* Passage
++++++++

I think you can see, it is
not easy to full the shoes of the ghosts of community life past when
the priest/minister was present, if not the leading hand in
organising community events and projects. The loss of this connection
deserves serious thought. For the nominal or non committed members of
the community such events are the connection, however tenuous with
the church as a beating heart and hub of community life; a well
supplying the glue and social capital that makes a community,
function as a community.
The withdrawal from such traditional roles
leaves the churches out of the loop of community life. The community
will continue, but if this absence can not be addressed, it will be a
different place without the incarnate recognisable visible living
presence of the church of God. Sure the building in which God's
people meet will still be present in the community and be valued
highly as a focus of community identity. However, where once the
recognised spiritual leadership of the community's voice was strong
and steering, present and pastoring, it is in danger,with the
exception of those in the intimate circles of the leader's care, of
becoming being an almost forgotten echo of a former golden age that
has passed away in a manner similar to that of the veterans of
conflicts and ages past.
REBALANCING OF MINISTRY
Time for diagram!

++++++++

* Task requirements
Decide whether each of these statements agrees with the passage on the church in community life, answering yes or no and quoting the words that settle it: (a) withdrawing from traditional roles keeps the churches in the loop of community life; (b) the building where God's people meet will still be valued highly; (c) the community will cease to exist.

++++++++

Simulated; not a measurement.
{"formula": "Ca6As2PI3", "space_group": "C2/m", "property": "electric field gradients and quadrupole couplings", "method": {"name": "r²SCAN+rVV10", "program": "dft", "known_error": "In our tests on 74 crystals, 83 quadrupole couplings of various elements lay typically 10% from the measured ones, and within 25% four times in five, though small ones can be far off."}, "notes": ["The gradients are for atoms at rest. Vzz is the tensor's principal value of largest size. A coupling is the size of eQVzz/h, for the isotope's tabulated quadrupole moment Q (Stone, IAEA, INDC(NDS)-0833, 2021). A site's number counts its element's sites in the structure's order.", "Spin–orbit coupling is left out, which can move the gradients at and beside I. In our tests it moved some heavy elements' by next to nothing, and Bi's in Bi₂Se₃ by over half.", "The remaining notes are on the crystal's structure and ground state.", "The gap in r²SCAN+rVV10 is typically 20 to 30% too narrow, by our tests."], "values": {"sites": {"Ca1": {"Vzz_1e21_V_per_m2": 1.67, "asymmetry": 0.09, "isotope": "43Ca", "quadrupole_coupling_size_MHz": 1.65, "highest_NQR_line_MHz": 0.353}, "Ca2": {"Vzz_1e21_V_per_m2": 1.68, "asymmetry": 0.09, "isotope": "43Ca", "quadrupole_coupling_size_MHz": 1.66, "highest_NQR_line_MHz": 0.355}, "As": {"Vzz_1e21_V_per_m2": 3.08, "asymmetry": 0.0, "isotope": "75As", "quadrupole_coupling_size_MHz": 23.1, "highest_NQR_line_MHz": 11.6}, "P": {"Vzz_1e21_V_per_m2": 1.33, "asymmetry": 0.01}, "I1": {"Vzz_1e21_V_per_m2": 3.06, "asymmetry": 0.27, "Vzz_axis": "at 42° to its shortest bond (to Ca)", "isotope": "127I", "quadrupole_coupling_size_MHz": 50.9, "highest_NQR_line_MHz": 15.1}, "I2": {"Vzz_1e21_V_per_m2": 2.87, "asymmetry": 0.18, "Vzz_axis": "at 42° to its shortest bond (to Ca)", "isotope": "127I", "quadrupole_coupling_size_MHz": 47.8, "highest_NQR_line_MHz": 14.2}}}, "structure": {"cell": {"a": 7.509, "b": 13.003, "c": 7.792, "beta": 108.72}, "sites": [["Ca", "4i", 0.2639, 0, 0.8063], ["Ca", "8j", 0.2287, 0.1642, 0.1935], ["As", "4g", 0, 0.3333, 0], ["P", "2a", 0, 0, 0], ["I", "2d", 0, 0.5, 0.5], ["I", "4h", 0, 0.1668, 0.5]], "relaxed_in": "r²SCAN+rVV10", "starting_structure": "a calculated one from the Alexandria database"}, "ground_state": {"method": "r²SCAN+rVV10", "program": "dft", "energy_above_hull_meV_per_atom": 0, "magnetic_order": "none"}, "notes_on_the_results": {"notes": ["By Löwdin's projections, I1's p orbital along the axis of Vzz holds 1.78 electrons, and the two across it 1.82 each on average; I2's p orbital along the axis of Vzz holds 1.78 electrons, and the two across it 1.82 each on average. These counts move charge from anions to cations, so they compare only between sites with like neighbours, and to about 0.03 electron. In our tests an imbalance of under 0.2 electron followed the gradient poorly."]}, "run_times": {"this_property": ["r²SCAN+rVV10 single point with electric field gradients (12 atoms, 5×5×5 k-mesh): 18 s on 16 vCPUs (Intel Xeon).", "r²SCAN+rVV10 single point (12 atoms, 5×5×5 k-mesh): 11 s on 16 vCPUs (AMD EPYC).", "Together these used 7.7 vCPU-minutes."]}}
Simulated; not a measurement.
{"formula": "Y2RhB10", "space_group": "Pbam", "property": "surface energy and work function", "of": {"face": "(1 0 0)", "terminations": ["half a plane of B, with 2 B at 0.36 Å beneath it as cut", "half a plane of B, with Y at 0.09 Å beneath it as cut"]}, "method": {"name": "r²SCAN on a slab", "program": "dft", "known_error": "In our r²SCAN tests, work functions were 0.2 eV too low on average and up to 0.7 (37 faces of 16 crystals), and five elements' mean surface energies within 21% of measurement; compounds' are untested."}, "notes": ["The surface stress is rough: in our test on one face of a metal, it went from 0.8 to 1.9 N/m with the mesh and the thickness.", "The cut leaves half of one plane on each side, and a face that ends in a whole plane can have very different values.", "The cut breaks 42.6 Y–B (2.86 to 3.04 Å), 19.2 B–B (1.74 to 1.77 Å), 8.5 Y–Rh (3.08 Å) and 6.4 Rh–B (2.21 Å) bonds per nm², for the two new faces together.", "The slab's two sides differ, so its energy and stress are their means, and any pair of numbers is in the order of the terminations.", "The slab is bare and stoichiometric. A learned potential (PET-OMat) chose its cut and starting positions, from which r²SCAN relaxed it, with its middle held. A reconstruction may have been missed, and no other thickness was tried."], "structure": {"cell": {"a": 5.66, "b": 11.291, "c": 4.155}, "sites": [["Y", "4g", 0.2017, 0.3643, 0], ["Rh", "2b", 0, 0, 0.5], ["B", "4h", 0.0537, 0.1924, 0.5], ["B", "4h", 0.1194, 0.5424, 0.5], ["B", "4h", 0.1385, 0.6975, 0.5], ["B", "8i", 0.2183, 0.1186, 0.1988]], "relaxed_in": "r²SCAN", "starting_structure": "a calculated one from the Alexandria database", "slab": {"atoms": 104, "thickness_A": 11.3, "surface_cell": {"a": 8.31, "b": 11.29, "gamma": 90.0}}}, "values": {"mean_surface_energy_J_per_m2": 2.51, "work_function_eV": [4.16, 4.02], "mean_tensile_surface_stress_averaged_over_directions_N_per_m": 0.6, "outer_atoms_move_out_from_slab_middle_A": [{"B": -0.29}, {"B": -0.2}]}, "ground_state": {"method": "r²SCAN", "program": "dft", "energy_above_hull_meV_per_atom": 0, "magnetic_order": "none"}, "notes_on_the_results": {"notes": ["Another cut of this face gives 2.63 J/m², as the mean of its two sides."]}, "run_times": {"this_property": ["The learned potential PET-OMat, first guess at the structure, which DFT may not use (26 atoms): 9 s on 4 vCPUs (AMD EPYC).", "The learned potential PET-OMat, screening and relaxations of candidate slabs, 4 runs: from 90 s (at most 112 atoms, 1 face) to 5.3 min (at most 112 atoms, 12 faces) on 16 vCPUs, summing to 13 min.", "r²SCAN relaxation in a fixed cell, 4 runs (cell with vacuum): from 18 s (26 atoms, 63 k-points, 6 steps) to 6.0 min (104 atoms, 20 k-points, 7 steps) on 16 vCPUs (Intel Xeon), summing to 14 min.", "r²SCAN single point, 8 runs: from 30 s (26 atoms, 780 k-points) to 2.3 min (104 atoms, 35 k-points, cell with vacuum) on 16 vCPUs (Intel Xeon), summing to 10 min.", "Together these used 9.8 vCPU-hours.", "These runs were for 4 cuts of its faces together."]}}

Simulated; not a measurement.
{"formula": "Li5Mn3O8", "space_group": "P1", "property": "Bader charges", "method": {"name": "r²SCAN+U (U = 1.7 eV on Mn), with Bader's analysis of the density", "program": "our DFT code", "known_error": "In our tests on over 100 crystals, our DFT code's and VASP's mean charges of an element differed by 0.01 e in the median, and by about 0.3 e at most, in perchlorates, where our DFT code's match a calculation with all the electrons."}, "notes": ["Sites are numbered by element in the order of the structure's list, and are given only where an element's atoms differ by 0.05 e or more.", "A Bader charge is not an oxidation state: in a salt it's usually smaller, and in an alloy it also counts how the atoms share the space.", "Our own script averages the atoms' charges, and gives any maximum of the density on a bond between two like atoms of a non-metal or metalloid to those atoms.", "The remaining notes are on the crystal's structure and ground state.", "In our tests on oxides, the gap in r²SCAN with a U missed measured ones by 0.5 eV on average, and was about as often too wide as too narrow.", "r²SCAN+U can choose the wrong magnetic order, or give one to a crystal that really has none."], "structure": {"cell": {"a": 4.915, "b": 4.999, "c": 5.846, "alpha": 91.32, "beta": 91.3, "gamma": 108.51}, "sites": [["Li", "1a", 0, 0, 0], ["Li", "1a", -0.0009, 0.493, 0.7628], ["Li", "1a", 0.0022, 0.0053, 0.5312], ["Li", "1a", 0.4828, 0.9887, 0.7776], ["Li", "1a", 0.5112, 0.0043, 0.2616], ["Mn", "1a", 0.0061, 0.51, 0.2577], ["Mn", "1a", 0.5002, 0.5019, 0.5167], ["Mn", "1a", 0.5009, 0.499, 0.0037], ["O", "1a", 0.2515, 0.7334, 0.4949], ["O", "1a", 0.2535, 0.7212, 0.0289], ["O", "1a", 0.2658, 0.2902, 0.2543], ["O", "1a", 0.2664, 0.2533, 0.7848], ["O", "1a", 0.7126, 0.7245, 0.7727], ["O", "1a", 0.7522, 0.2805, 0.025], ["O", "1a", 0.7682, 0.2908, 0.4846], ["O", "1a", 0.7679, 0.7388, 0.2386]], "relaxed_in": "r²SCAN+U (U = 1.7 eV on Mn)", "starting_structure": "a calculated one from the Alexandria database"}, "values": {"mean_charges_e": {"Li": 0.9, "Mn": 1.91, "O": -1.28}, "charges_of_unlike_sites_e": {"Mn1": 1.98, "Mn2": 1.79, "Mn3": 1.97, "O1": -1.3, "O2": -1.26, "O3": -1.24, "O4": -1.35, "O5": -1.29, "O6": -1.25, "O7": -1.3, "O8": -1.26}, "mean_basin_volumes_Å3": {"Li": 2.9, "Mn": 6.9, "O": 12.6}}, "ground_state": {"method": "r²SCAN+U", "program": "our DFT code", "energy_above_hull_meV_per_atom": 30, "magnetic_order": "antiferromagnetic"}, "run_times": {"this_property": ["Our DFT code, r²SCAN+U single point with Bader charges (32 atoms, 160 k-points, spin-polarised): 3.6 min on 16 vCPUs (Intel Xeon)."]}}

++++++++

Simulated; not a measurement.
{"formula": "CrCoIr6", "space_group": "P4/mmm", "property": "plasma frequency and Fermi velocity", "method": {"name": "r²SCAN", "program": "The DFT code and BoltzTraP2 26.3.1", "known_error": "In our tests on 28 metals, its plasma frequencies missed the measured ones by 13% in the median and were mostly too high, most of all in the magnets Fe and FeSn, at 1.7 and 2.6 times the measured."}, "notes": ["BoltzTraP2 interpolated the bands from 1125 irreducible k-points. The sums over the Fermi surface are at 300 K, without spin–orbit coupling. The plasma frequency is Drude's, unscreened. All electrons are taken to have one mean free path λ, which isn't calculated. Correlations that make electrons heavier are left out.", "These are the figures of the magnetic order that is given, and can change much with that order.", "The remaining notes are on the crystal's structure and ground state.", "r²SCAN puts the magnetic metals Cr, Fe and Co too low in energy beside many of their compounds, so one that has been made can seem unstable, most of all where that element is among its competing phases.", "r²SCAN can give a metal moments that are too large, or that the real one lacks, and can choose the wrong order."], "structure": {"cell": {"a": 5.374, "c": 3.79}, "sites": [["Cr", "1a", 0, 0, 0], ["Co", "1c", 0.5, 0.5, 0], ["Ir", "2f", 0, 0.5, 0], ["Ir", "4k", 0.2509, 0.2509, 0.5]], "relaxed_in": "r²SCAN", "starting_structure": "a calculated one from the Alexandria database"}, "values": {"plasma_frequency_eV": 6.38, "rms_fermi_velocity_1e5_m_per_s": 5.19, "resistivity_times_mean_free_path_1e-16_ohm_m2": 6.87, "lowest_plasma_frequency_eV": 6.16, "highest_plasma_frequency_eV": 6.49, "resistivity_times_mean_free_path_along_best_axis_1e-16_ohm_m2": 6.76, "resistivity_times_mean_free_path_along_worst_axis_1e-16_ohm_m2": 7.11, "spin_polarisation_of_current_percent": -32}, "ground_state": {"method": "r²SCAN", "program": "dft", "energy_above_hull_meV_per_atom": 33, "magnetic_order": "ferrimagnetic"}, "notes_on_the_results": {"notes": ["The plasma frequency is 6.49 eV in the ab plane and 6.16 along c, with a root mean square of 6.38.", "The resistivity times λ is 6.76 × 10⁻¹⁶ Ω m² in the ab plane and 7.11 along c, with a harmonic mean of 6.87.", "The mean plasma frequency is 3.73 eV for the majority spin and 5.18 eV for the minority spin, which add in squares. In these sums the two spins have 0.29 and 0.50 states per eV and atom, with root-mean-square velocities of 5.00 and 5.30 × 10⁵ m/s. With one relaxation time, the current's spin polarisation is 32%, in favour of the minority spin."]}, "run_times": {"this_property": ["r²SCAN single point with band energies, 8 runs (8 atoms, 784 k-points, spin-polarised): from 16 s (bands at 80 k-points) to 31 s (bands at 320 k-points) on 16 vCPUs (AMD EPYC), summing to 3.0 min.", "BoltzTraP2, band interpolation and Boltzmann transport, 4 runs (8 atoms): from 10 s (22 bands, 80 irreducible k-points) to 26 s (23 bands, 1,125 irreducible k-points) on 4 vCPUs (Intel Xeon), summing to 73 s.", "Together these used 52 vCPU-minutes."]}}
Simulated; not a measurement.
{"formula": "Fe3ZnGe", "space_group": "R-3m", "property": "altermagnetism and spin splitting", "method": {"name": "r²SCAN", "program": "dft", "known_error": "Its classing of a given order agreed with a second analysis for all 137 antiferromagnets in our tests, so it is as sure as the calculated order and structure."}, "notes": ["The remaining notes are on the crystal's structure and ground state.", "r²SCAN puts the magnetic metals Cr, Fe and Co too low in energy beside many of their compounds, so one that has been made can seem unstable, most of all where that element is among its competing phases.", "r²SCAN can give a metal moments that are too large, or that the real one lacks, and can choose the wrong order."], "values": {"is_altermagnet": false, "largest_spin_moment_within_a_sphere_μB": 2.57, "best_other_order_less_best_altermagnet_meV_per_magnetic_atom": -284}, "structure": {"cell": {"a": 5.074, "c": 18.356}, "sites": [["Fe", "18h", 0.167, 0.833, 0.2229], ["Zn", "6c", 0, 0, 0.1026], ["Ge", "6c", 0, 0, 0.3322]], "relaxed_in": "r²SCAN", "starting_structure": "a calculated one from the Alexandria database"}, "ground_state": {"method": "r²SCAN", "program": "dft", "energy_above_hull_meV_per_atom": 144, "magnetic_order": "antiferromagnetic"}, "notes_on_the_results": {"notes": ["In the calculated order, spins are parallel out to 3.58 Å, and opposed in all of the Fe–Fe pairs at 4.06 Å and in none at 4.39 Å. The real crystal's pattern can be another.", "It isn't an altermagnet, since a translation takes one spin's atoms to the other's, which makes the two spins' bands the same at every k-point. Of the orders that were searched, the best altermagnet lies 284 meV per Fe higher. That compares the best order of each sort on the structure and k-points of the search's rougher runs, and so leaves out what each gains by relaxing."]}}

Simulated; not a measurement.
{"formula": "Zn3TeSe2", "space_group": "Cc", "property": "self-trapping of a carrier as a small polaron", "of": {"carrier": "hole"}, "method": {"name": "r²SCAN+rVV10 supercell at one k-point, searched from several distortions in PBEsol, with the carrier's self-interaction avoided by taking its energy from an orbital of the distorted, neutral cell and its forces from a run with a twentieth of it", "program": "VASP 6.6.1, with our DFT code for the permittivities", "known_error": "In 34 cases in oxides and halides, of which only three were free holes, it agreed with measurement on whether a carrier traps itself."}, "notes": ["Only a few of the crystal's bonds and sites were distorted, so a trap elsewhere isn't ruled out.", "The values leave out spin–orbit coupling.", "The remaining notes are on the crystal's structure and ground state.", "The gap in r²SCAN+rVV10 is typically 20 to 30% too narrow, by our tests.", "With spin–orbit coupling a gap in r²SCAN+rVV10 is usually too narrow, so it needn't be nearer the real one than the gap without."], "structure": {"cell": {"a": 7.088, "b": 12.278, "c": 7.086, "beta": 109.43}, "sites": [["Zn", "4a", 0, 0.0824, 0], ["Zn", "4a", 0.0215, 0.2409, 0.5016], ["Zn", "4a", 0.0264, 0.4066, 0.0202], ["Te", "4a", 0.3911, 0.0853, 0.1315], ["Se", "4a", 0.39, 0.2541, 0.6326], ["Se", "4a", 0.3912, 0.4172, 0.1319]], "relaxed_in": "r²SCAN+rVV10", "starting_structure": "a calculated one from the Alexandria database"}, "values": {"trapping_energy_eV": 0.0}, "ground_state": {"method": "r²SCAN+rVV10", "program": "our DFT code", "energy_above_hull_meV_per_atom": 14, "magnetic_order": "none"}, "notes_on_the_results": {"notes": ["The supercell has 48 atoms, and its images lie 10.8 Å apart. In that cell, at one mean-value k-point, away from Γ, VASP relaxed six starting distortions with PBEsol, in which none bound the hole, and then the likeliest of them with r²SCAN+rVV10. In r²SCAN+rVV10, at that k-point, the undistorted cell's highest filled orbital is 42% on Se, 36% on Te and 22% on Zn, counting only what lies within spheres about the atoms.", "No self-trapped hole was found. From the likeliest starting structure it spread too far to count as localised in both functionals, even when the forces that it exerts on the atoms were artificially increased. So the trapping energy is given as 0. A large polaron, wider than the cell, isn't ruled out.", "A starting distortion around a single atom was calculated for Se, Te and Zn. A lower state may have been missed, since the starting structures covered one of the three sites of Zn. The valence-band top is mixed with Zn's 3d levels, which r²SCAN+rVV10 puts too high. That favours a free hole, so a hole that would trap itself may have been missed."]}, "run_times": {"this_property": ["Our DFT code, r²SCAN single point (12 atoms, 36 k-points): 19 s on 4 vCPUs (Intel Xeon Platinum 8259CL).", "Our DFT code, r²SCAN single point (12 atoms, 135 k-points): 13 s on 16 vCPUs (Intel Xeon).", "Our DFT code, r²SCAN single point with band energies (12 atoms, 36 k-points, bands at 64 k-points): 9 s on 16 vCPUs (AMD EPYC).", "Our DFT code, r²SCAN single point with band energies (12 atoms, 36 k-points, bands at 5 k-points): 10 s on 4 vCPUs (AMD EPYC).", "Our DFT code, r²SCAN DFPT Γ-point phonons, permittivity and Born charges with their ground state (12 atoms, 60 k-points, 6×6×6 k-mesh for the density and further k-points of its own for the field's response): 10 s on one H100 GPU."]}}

++++++++

* Written solution
(a) No: "The withdrawal from such traditional roles leaves the churches out of the loop of community life." (b) Yes: "will still be present in the community and be valued highly as a focus of community identity". (c) No: "The community will continue".